Maybe not just rejecting legal frameworks, but rejecting rational thought (frontal lobes/superego/higher order thought/whatever-you-want-to-call-it) as the most valid way of understanding the multiverse. A person who lives by instinct and feel.
My reading of the alignments may be biased by my attempts at psychological and political realism. Each of the core alignments seems quite closely to approximate a standard position in either political or ethical philosophy; at least enough so for my purposes. And my reading of CN is probably biased by too-long study of libertarian thought.
I guess that I just don't see the need for a fundamental 'alignment' that suggests one has dispensed with rationality as such. Thinking of that sort seems far more a matter of personal makeup (whether psychological or neurological or what-have-you), and it veers too closely to what we could politely refer to as a mild
dysfunction...
A chaotic temperament would definitely be based more on instinct and feel, as you say, but does that imply the absence of reason? I certainly do not think that the rejection of hierarchy is unreasonable...
... It's not just the cosmic mythology that could use a little more science, IMO (still curious about what structure you gave the multiverse if you eliminated alignment-planes) but the Planescape factions and all that logically follows from them. I've been itching to rewrite the Xaositects and Ciphers for a while, or all of them for that matter. They don't make sense...
I'd be curious to see what you come up with; it's been a long time since I've read through the Planescape stuff, but I remember a lot of great starting material. As for my cosmology, it would take a good long while to really detail it, but I'll post some outlines of it soon. I've spent a lot of time talking about it this past week, but I can't get to writing it until I get a few more things done first (I have to detail some races that folks want to play, and I need more sharable information on the country they just entered).
Oh, this seems like rather a different question! For myself, I always saw it more in terms of a higher 'birth-rate' (or whatever). The Baatezu are clever strategists, whereas the Tanar'ri rely on sheer numbers.
Which leads me to wonder why the Baazetu wouldn't have figured that out and started breeding/recruitment programs to catch up. For it to hold, there must be some huge environmental factor in the structure of Baatar that prevents numbers. Look at Earth - the more organized military force, given equal numbers and terrain, almost always prevails over the undisciplined one.

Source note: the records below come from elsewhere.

Computed values

BaAgSbSe3 [#11] / BLYP (remark: doubtful: it includes the strain energy of another functional's geometry) / heat of formation -0.75 eV atom⁻¹
Ni2AsPO8 [#44] / TPSS (remark: doubtful: it includes the strain energy of another functional's geometry) / heat of formation -1.15 eV atom⁻¹
Cd4LaLi [#51] / DFT-r2SCAN / heat of formation -0.28 eV atom⁻¹
Ba3SiO5 [#215] / DFT-r2SCAN / heat of formation -3.11 eV atom⁻¹
ordered TiIn0.5Al0.5 [#123] / DFT-r2SCAN / heat of formation -0.36 eV atom⁻¹
Cs2As2P [#69] / rSCAN (remark: doubtful: it includes the strain energy of another functional's geometry) / heat of formation -0.55 eV atom⁻¹
Ag5Sn [#155] / DFT-HSE06 / heat of formation -0.02 eV atom⁻¹
VSnSSe3 [#6], free-standing 2D crystal, thickness 1 layer / HSE06+D3(BJ) (remark: doubtful: it includes the strain energy of another functional's geometry) / heat of formation -0.49 eV atom⁻¹
NbPo2H [R3m] / rVV10 / heat of formation -0.20 eV atom⁻¹
Rb2VSe5 [C2] / GAM (remark: not the ground state; doubtful: it includes the strain energy of another functional's geometry) / heat of formation -0.58 eV atom⁻¹
Pt3Ni4Al7 [#123] / BLYP (remark: doubtful: it includes the strain energy of another functional's geometry) / heat of formation -0.73 eV atom⁻¹
L21 TiRu2Ge / DFT-r2SCAN / heat of formation -0.77 eV atom⁻¹
PtInF6 [#12] / optB88-vdW / heat of formation -1.87 eV atom⁻¹
TiCuGeSi [#129] / PET-OMat-S (machine-learned potential) / heat of formation -0.38 eV atom⁻¹
Au5Ag4Zn4 [#87] / DFT-PBEsol / heat of formation -0.14 eV atom⁻¹
AsP5 [#8] / r2SCAN+D3(BJ) / heat of formation 0.03 eV atom⁻¹
Ca6HfSe8 [#225] / DFT-PBEsol / heat of formation -1.89 eV atom⁻¹
ordered CaSe0.25Te0.75 [#65] / DFT-HSE06 / heat of formation -1.92 eV atom⁻¹
SnGe3SeSTe2 [#6] / DFT-r2SCAN (remark: doubtful: it includes the strain energy of another functional's geometry) / heat of formation -0.13 eV atom⁻¹
RhTaO4 [P2/c] / MACE-MPA-0 (machine-learned potential) / heat of formation -2.05 eV atom⁻¹
MgAg2SnTeSe3 [#8] / DFT-PBEsol / heat of formation -0.39 eV atom⁻¹
wolframite-type MgMoO4 [P2/c] / DFT-HSE06 / heat of formation -2.28 eV atom⁻¹ [experiment: MgMoO4 (C2/m): formation enthalpy -329.9 kcal/mol (298 K)]
SrAl2S4 [#66] / vdW-DF2 / heat of formation -1.90 eV atom⁻¹
SnPt2STe5 [#8] / MS1 (remark: doubtful: it includes the strain energy of another functional's geometry) / heat of formation -0.28 eV atom⁻¹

{"formula": "Si(100)-(2×1), with one NH2 and one H on each dimer, and every NH2 on the same side of the row", "case": "band of the rock of NH2 bonded to Si (4 modes per cell) at the reacting site before the step N-H* + HfCl4 → N-HfCl3* + HCl, 1.2 nm² cell", "xc": "rev-vdW-DF2", "remark": "not checked against measurements", "out-of-plane IR intensity per cell [km/mol]": 0.4}
{"formula": "hydroxylated α-cristobalite SiO2(101) (single silanols, 4.9 OH/nm²)", "case": "band of the O-H stretch of OH bonded to Hf and Si (one mode per cell) at the reacting site after the step O-HfCl3* + NH3 → O-HfCl2(NH2)* + HCl (earlier: HfCl4 binds at O-H and loses Cl as HCl), 1.6 nm² surface cell", "xc": "rev-vdW-DF2", "remark": "not checked against measurements; the product may have lower forms", "out-of-plane IR intensity per cell [km/mol]": 9.5}
{"formula": "β-Si3N4(0001) with 6.0 NH2/nm² and 6.0 NH/nm²", "case": "band of the symmetric N-H stretch of hydrogen-bonded NH2 bonded to Si (one mode per cell) at the reacting site before the step N-MoCl4* + NH3 → N-MoCl3(NH2)* + HCl (earlier: MoCl5 binds at N-H and loses Cl as HCl; one surface proton had also moved), 1.5 nm² surface cell", "xc": "rev-vdW-DF2", "remark": "not checked against measurements", "out-of-plane IR intensity per cell [km/mol]": 14}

{"compound": "EtCp adsorbed on Mo(110)", "method": "rev-vdW-DF2", "smallest bond length between C of the adsorbate and Mo of the surface [Å]": 2.23, "longest C–C bond in the adsorbed species [Å]": 1.54}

{"formula": "FeCuZn₄", "sg": "C2/m", "xc": "r2SCAN", "mean Bader basin volume (Fe) [Å³]": 12.9, "mean Bader basin volume (Cu) [Å³]": 13.0, "mean Bader basin volume (Zn) [Å³]": 13.0}
{"formula": "FrCm(SO₄)₂", "sg": "P-3", "xc": "r2SCAN", "mean Bader basin volume (Fr) [Å³]": 41.7, "mean Bader basin volume (Cm) [Å³]": 18.1, "mean Bader basin volume (S) [Å³]": 3.6, "mean Bader basin volume (O) [Å³]": 18.0}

Simulation summary

titanium dioxide (TiO₂) (Pnma), (010) facet, 3.7 Å slab; GGA-PBEsol; calculated smallest direct gap: 3.563 eV; vs expt.: bulk TiO2 (anatase, I41/amd): smallest direct gap 3.5 eV
CdTe, (110) film, about 9 Å thick; HSE06@PBE; calculated smallest direct gap: 2.013 eV
GeSe2 (Fdd2), (100) surface, 9.8 Å film; HSE06@PBE; calculated smallest direct gap: 1.875 eV; vs expt.: bulk GeSe2 (P21/c): band gap 2.5 eV (crystalline)
germanium monoxide (GeO) (P4/nmm), 2D slab, 2-layer-thick film; DFT-LDA; calculated smallest direct gap: 1.361 eV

Simulation summary

CHf$_4$N$_4$V (space group R3m) by DFT-PBE → mean density of states in a window of roughly ±0.2 eV centred on E$_F$ 0.426 states/eV per atom
BeMg$_3$S$_3$Se (space group R3m) by RPBE → volume per atom 22.7 Å^3/atom
Nb2WCrN2 (space group P4mm) by DFT-r2SCAN → mean density of states in a window of roughly ±0.2 eV centred on E$_F$ 0.312 states/eV per atom
AlIn$_2$N$_6$Sc$_3$ (space group C2/m), +3% biaxial strain in the (001) plane, other dimensions held by DFT-PBE → m$_h$* (harmonic average over directions) 0.612 mₑ, strain energy E$_s$ 26.78 meV atom⁻¹, mean in-plane normal stress in the tension-positive convention 11.77 GPa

Over the overtly undisciplined, sure, but not necessarily over the more organised; informal guerrilla armies have notched up an impressive track record. But for the Baatezu, I suspect we can look to our own history for analogies. The population of Europe is in decline, and the non-immigrant part of the US is as well. It seems that the more settled and stable the society, and the more advanced the economy, the less inclination there is for breeding (and, conversely, the more incentive there is for having fun and thinking about yourself). Even if you got over the ethical nastiness of eugenics, something the Baatezu would not worry over, there is still the question of desire. If your culture is geared more towards material prosperity and personal advancement, what reason would you have for wanting 13 kids?!